I'm in the middle of revising my freely available and much-downloaded introductory notes Gödel Without (Too Many) Tears. (They are a sort of cut down version of part of my Gödel book, and I'm updating the notes to fit better with the second edition of the book, although they are intended to be stand-alone).
I'd rather like to add to the end of each chunk of the notes a very short section of "Further/Parallel Reading", where this ideally points to again to freely available material -- webpages or pdfs which are at a similar sort of introductory level (and very clear, and relatively short).
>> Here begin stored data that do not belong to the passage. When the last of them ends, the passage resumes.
epsilon-Fe5Al8, (100) surface plane / r2SCAN / surface energy σ 1.6 J/m2
Ag2TiTe3 (C2/m), (130) surface plane / r2SCAN+rVV10 (remark: perhaps lowered by a distortion) / surface energy σ 0.2 J/m2
La5CSb3 (P6_3/mcm), (10-12) surface plane / r2SCAN / surface energy σ 0.9 J/m2
WPt2 (Cmcm), (021) surface plane / r2SCAN / surface energy σ 2.5 J/m2
AcNi2B2 (I4/mmm), (112) surface plane, ISPIN = 1 / PBEsol / surface energy σ 1.6 J/m2
TiTc2Al (Fm-3m), (210) surface / r2SCAN / surface energy σ 2.2 J/m2
CaAuH (Cmcm), (041) surface / r2SCAN / surface energy σ 0.6 J/m2
ZrBi2 (I4/mcm), (110) surface plane / r2SCAN (remark: perhaps lowered by a distortion) / surface energy σ 0.8 J/m2
Ge3Te2Se (P-3m1), (10-11) surface plane / r2SCAN+rVV10 (remark: perhaps lowered by a distortion) / surface energy σ 0.4 J/m2
K16Hg5Te8 (P4/mmm), (103) surface plane / r2SCAN+rVV10 / surface energy σ 0.3 J/m2
K2Hg (P63/mmc), (10-12) surface / r2SCAN+rVV10 / surface energy σ 0.1 J/m2
Zn4AsS2Br (I-4), (103) surface plane / r2SCAN / surface energy σ 0.5 J/m2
Computed values

r2SCAN+rVV10 gives BeCdSi₂P₄ [I-4] a density of 3.34 g/cm³, an energy above competing phases of 46 meV/atom and a cohesive energy of 3.95 eV/atom.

Calculated properties

Calculations on MoReTe4 [P-6m2] (at 1 GPa) with rev-vdW-DF2 yield a lattice constant a of 3.563 Å, a lattice constant c of 13.54 Å, a density of 8.839 g/cm³, a mean distance to the nearest neighbour of 2.714 Å, a shortest distance from Te to its first shell of neighbours of 2.693 Å and a longest distance from Te to its first shell of neighbours of 2.734 Å. Calculations on TaCoNi8Al2 [P4/mmm] with DFT-PBE yield a lattice constant a of 3.586 Å and a lattice constant c of 10.79 Å. With DFT-PBEsol, we obtain for Y3Sc2InN6 [P2/m] (-0.75% uniaxial strain along [100]) a lattice constant a of 5.702 Å, a lattice constant b of 3.339 Å, a lattice constant c of 8.164 Å, a density of 5.934 g/cm³, a mean distance to the nearest neighbour of 2.316 Å and a shortest distance from Sc to its first shell of neighbours of 2.288 Å. Calculations on InGaNAs [P3m1] with DFT-PBEsol yield a lattice constant a of 3.751 Å, a lattice constant c of 6.189 Å, a density of 6.022 g/cm³, a mean distance to the nearest neighbour of 2.131 Å, a shortest distance from N to its first shell of neighbours of 1.945 Å and a longest distance from N to its first shell of neighbours of 1.945 Å. With DFT-PBE, we obtain for WCrGe2Si2 [Amm2] (+1% biaxial strain in the (001) plane) a lattice constant a of 4.616 Å, a lattice constant b of 4.619 Å, a lattice constant c of 7.926 Å, a density of 8.592 g/cm³, a mean distance to the nearest neighbour of 2.590 Å and a shortest distance from W to its first shell of neighbours of 2.623 Å. Experimentally, LaFeO3 (perovskite, Pnma) has a density of 6.631 g/cm³ (from unit-cell volume). Calculations on rhombohedral lanthanum ferrite [R-3c] (spins ferromagnetic) with DFT-PBE yield a lattice constant a of 5.567 Å, a lattice constant c of 13.34 Å, a density of 6.756 g/cm³ and a mean distance to the nearest neighbour of 2.076 Å. With DFT-PBEsol, we obtain for ScLuAl2O6 [P-3m1] (at 5 GPa) a lattice constant a of 3.261 Å, a lattice constant c of 11.36 Å, a density of 5.870 g/cm³ and a mean distance to the nearest neighbour of 1.903 Å. Calculations on NiCuIn [P3m1] (at 5 GPa) with DFT-PBEsol yield a lattice constant a of 4.225 Å, a lattice constant c of 10.45 Å, a density of 9.742 g/cm³, a mean distance to the nearest neighbour of 2.533 Å, a shortest distance from Cu to its first shell of neighbours of 2.556 Å and a longest distance from Cu to its first shell of neighbours of 3.048 Å.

Calculated properties

* Hg2CoHf3Y3 (space group #38), neutral antisite Co on the Hg sublattice, 27-atom host supercell, chemical potentials taken from the elemental phases: PET-OMat-S (machine-learned potential) defect formation enthalpy ΔH_f 0.5 eV
* Al2GaAs3 (space group #156), neutral antisite As on the Al sublattice (site 2 of 2), 24-atom host supercell, chemical potentials taken from the elemental phases: PET-OMat-S (machine-learned potential) defect formation enthalpy ΔH_f 2.1 eV
* HgCuZr4 (space group #123): DFT-PBE lowest optical-branch frequency at the BZ center (negative for an imaginary mode) 59.96 cm^-1
* AlGa5PAs5 (space group #6): PBE+D3(BJ) calculated largest energy gap near the Fermi level 0.607 eV, calculated HOMO-LUMO gap 0.607 eV
* Al4CuPt (space group #97): DFT-PBE (remark: doubtful: it includes the strain energy of another functional's geometry) ΔE_f -0.4 eV/atom
* ordered Sn1.5Ge1.5H, sheet: DFT-PBE work function φ 4.0 eV
* WSnS4 (space group Pmma): PBE+D3(BJ) volume 20 A^3/atom
* TiBrCl (space group #129), (100) slab, thickness t = 6.9 Å: DFT-PBE surface energy γ 0.2 J/m2
* ordered Ge0.1Si0.9 (space group #8), Ga substitutional on Si (site 8 of 9), 1 out of 27: DFT-r2SCAN cell parameter a 12.85 Å, unit cell dimension b 3.861 Å, unit-cell parameter c 9.472 Å, mean distance between the dopant and its 4 nearest neighbours 2.392 Å, per-atom volume change ΔV/V_0 0.438 %
* ordered Nb0.25Ta0.75O2 (space group #123), In substitutional on Nb, 1 out of 4: DFT-PBE cell parameter a 3.503 Å, unit-cell parameter c 11.46 Å, mean distance between the dopant and its 8 nearest neighbours 2.999 Å, per-atom volume change ΔV/V_0 11.90 %
* ordered Sn0.75Ge0.25SSe (space group #156): DFT (LDA) conduction-band effective mass 0.43 m_e
* PtPdCo6Si8 (space group #146): DFT-PBE volume 12 A^3/atom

First-principles data

Ca2Cu6Pt7AuO24 (space group P-1) / r²SCAN+U / average sound velocity vm: 3.23 km s⁻¹ / fastest elastic wave speed in any crystal direction: 6.39 km s⁻¹ / minimum sound velocity over all directions: 2.52 km s⁻¹ / polycrystalline specific acoustic impedance ρv_L: 54.7 MRayl / amorphous limit of the lattice thermal conductivity at 300 K from the Cahill model: 1.14 W/m-K
Ca2Sn3GeP4 (space group R-3m) / r²SCAN / average sound velocity vm: 3.10 km s⁻¹ / fastest elastic wave speed in any crystal direction: 5.68 km s⁻¹ / minimum sound velocity over all directions: 2.37 km s⁻¹ / polycrystalline specific acoustic impedance ρv_L: 20.9 MRayl / amorphous limit of the lattice thermal conductivity at 300 K from the Cahill model: 0.66 W/m-K
Bi2CuO4 (space group P4/ncc) / r²SCAN+U / average sound velocity vm: 1.95 km s⁻¹ / fastest elastic wave speed in any crystal direction: 4.02 km s⁻¹ / minimum sound velocity over all directions: 1.44 km s⁻¹ / polycrystalline specific acoustic impedance ρv_L: 29.0 MRayl / amorphous limit of the lattice thermal conductivity at 300 K from the Cahill model: 0.61 W/m-K
Sn3VMo3SbO16 (space group P2_1/m) / r²SCAN / average sound velocity vm: 2.06 km s⁻¹ / fastest elastic wave speed in any crystal direction: 3.98 km s⁻¹ / minimum sound velocity over all directions: 1.57 km s⁻¹ / polycrystalline specific acoustic impedance ρv_L: 13.2 MRayl / amorphous limit of the lattice thermal conductivity at 300 K from the Cahill model: 0.55 W/m-K
Zr6GeTa2O18 (space group C2/c) / r²SCAN / average sound velocity vm: 3.86 km s⁻¹ / fastest elastic wave speed in any crystal direction: 7.11 km s⁻¹ / minimum sound velocity over all directions: 2.97 km s⁻¹ / polycrystalline specific acoustic impedance ρv_L: 41.9 MRayl / amorphous limit of the lattice thermal conductivity at 300 K from the Cahill model: 1.18 W/m-K
RbHf3TiN5 (space group P2_1/m) / r²SCAN / average sound velocity vm: 3.63 km s⁻¹ / fastest elastic wave speed in any crystal direction: 6.45 km s⁻¹ / minimum sound velocity over all directions: 2.67 km s⁻¹ / polycrystalline specific acoustic impedance ρv_L: 54.8 MRayl / amorphous limit of the lattice thermal conductivity at 300 K from the Cahill model: 1.08 W/m-K
KTl3Zn2B4O10 (space group P-1) / r²SCAN / average sound velocity vm: 1.23 km s⁻¹ / fastest elastic wave speed in any crystal direction: 3.95 km s⁻¹ / minimum sound velocity over all directions: 0.55 km s⁻¹ / polycrystalline specific acoustic impedance ρv_L: 13.6 MRayl / amorphous limit of the lattice thermal conductivity at 300 K from the Cahill model: 0.43 W/m-K
LiCaLaWO6 (space group Pc) / r²SCAN / average sound velocity vm: 3.17 km s⁻¹ / fastest elastic wave speed in any crystal direction: 5.70 km s⁻¹ / minimum sound velocity over all directions: 2.31 km s⁻¹ / polycrystalline specific acoustic impedance ρv_L: 33.0 MRayl / amorphous limit of the lattice thermal conductivity at 300 K from the Cahill model: 1.02 W/m-K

I'd be really grateful, then, to learn about any free resources out there (other than Wikipedia!) that you have found particularly useful as a student or teacher, on any of the following topics from the first half of the notes:
- The very idea of a diagonal argument
- Robinson Arithmetic
- Induction
- (First-order) Peano Arithmetic
- The beginnings of the arithmetical hierarchy/quantifier complexity
- Primitive recursive functions
- Why the p.r. functions can be expressed in the language of basic arithmetic/ represented in Robinson Arithmetic.
(I hope no one thinks this is an inappropriate use of this wonderful resource to ask this here! But others might be interested in the answers, even if they never get round to my notes, and as I say, the notes themselves are freely provided, so any improvements should help students everywhere.)